The interest rate matters too. In the example above, if you were paying 7 percent on the 2003 mortgage, as of now you would owe the bank $330,000 -- and be underwater!
Home prices obviously matter as well. If your $400,000 home drops 20 percent in price, and then rises 20 percent, its pricing curve goes from $400,000 to $320,000 to $384,000. You're not back where you were in terms of home value, but if you took out a $360,000 mortgage you still have some equity.

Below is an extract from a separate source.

With TASK on r2SCAN geometries, we obtain for SiGe (F-43m) with B on 3.7% of the Ge sites (8.7×10²⁰ cm⁻³) (ordered alloy, periodic array of neutral dopants, at the undoped r2SCAN lattice, no spin-orbit coupling) (remark: not checked against measurements) a change in VBM energy due to doping, with the host atom cores as reference of 0.077 eV, a fraction of spectral weight preserved at the valence band edge of 99 %, a proportion of the VBM wavefunction residing on B of 1.8 %, a conduction-band shift ΔE$_c$ relative to the undoped crystal, aligned at the host cores of 0.040 eV, a conduction-band-edge spectral weight after doping of 97 % and a CBM weight on B of 0.5 %.

With HSE06 on r2SCAN geometries, we obtain for tin-doped germanium (Fd-3m) with a substitutional dopant concentration of 8.1×10²⁰ cm⁻³ (1.85 at.%) (periodically repeated neutral dopants, lattice constants fixed at the undoped r2SCAN values, no SOC, L-point conduction band edge) (remark: not checked against measurements) a change in VBM energy due to doping, with the host atom cores as reference of 0.030 eV, a fraction of spectral weight preserved at the valence band edge of 99 %, a proportion of the VBM wavefunction residing on Sn of 3.2 %, a conduction-band shift ΔE$_c$ relative to the undoped crystal, aligned at the host cores of 0.024 eV, a conduction-band-edge spectral weight after doping of 99 % and a CBM weight on Sn of 1.2 %.

Calculations on 2H-WS$_2$ (P63/mmc) substitutionally doped with phosphorus to 7.7×10²⁰ cm⁻³ (2.08% of the sulfur sites) (neutral dopants periodically arranged in the layered bulk, cell fixed to the undoped r2SCAN+rVV10 one, spin-orbit interaction omitted) with TASK on r2SCAN+rVV10 geometries (remark: not checked against measurements) yield a change in VBM energy due to doping, with the host atom cores as reference of 0.112 eV, a fraction of spectral weight preserved at the valence band edge of 94 %, a proportion of the VBM wavefunction residing on P of 3.6 %, a conduction-band shift ΔE$_c$ relative to the undoped crystal, aligned at the host cores of 0.023 eV, a conduction-band-edge spectral weight after doping of 97 % and a CBM weight on P of 0.2 %.

With r2SCAN, we obtain for bulk SiGe (F-43m) in which 0.926% of the silicon sites are occupied by phosphorus (impurity density 2.2×10²⁰ cm⁻³) (non-SOC calculation, ordered alloy host at its undoped r2SCAN lattice constants, periodic neutral impurity array) (remark: not checked against measurements) a change in VBM energy due to doping, with the host atom cores as reference of -0.016 eV, a fraction of spectral weight preserved at the valence band edge of 99 %, a proportion of the VBM wavefunction residing on P of 0.4 %, a conduction-band shift ΔE$_c$ relative to the undoped crystal, aligned at the host cores of -0.023 eV, a conduction-band-edge spectral weight after doping of 98 % and a CBM weight on P of 1.6 %.

With TASK on r2SCAN geometries, we obtain for Cl-doped β-Ga$_2$O$_3$ (C2/m, 1.67% of O sites substituted, 9.5×10²⁰ cm⁻³) (periodic array of neutral dopants, site beside 3 Ga (1 of them tetrahedral), at the undoped r2SCAN lattice, no spin-orbit coupling) (remark: not checked against measurements) a change in VBM energy due to doping, with the host atom cores as reference of -0.003 eV, a fraction of spectral weight preserved at the valence band edge of 96 %, a proportion of the VBM wavefunction residing on Cl of 1.4 %, a conduction-band shift ΔE$_c$ relative to the undoped crystal, aligned at the host cores of -0.033 eV, a conduction-band-edge spectral weight after doping of 98 % and a CBM weight on Cl of 0.7 %.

The interaction of these variables causes the statistics to bounce around. For example, last fall, E. Scott Reckard of the Los Angeles Times reported that North American CoreLogic, one of the main providers of this kind of data, changed its statistical methodology to account for a couple of factors, one being the "age of mortgage" example that I presented above. As a result, the market suddenly looked markedly healthier, with the percentage of homes underwater dropping drastically, from 32.2 percent to 23 percent.
A continued recovery in home prices (depending on who you talk to, home prices either are at the beginning of a recovery - a sort of "V"-shaped curve, or started to recover in 2009 and then fell again, making the third leg of a sort of "W") would lower the numbers of underwater homeowners even further.
Does it even matter if your home is underwater? If you're employed and can make payments, probably not, because most homeowners continue to live in their homes and pay the mortgage regardless of whether their equity is negative or positive. The decision point comes when you lose your job, because suddenly it feels like there's no point sending good and scarce money after bad.
In that sense, being underwater is a risk factor for foreclosure, much as having high cholestorol is a risk factor for having a heart attack. If you own two homes and have equity in the primary but are underwater on a somewhat-recently-purchased vacation home -- a situation that a few people I know are in -- it may be time for a fiscal overhaul that doesn't necessarily include foreclosure. I'll come back to this topic in the next couple of weeks, and we'll look a little more at what's behind the numbers.